> _Work order_
The answer must be one number: how many lines in the records below contain the string "zincblende".

****************************************

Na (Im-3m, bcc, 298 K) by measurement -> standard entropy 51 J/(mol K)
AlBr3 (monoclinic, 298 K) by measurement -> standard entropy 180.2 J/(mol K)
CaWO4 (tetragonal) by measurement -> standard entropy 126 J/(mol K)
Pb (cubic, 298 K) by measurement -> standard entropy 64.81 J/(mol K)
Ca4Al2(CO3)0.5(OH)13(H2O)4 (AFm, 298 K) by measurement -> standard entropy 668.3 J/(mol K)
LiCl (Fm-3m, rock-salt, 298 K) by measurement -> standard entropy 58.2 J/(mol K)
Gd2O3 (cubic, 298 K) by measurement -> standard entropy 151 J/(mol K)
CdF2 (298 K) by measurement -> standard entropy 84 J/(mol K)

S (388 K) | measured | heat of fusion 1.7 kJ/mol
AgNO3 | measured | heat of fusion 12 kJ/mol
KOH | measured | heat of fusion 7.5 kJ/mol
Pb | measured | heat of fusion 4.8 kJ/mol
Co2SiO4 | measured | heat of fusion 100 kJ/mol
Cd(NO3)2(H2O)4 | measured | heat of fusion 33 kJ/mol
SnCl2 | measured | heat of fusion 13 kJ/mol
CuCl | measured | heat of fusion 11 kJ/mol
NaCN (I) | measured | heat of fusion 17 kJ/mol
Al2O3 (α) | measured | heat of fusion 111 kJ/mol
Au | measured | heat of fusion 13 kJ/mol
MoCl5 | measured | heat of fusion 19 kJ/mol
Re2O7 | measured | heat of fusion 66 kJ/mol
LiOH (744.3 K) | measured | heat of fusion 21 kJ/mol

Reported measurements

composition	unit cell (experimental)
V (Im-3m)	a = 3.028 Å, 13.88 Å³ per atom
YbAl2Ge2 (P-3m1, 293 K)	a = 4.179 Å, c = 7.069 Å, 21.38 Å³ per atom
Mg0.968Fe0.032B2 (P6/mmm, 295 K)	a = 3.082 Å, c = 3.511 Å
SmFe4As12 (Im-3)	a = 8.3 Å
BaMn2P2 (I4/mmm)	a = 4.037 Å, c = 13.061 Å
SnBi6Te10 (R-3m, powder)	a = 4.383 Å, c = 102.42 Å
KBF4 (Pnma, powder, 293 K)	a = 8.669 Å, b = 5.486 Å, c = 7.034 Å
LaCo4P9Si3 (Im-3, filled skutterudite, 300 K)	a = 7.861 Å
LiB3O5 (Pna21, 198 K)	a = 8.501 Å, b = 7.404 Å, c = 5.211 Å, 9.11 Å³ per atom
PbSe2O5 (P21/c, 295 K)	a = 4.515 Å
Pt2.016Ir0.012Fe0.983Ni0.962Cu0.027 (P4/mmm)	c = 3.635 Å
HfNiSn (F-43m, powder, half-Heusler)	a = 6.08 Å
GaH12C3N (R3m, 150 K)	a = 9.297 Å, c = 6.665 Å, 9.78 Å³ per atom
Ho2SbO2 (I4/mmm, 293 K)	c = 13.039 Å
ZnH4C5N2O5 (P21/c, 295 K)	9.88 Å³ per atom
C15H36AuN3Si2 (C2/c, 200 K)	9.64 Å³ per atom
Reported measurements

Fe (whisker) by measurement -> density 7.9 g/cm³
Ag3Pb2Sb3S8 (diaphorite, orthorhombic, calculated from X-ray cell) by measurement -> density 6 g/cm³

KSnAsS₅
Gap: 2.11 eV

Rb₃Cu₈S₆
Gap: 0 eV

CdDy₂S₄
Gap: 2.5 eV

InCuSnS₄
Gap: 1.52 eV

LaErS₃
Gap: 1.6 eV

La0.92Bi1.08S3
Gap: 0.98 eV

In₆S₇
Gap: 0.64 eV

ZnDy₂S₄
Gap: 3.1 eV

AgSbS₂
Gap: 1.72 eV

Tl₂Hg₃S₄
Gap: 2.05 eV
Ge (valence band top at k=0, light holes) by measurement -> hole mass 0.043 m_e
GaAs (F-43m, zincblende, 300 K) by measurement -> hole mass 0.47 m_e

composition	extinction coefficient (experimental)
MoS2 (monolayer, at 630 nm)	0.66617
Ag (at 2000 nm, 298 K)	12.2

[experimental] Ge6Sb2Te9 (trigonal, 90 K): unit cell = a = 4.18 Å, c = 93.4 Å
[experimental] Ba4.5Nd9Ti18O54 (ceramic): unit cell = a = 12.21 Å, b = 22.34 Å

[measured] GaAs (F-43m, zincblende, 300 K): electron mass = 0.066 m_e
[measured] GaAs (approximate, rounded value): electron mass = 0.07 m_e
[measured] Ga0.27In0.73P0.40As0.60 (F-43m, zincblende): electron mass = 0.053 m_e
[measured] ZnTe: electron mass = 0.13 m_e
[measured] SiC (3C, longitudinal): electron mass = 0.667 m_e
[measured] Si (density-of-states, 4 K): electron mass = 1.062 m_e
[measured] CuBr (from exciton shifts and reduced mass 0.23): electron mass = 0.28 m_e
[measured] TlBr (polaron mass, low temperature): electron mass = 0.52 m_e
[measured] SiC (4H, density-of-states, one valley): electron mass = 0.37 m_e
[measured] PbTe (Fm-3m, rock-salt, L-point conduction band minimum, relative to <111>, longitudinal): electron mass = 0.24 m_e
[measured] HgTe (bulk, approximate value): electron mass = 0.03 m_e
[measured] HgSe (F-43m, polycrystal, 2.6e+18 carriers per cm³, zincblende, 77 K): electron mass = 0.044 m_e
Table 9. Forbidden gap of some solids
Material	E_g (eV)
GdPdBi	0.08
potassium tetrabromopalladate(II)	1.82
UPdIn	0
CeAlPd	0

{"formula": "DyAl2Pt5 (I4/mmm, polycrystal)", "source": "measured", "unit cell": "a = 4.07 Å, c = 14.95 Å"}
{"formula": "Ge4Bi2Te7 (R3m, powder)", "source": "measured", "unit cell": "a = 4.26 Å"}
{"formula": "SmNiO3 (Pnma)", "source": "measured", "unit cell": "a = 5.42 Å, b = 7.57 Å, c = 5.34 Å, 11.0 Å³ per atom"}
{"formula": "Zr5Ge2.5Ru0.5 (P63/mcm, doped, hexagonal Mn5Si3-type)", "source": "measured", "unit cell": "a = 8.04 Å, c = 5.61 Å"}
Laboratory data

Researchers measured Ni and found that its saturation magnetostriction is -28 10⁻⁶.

****************************************

> _Result_
4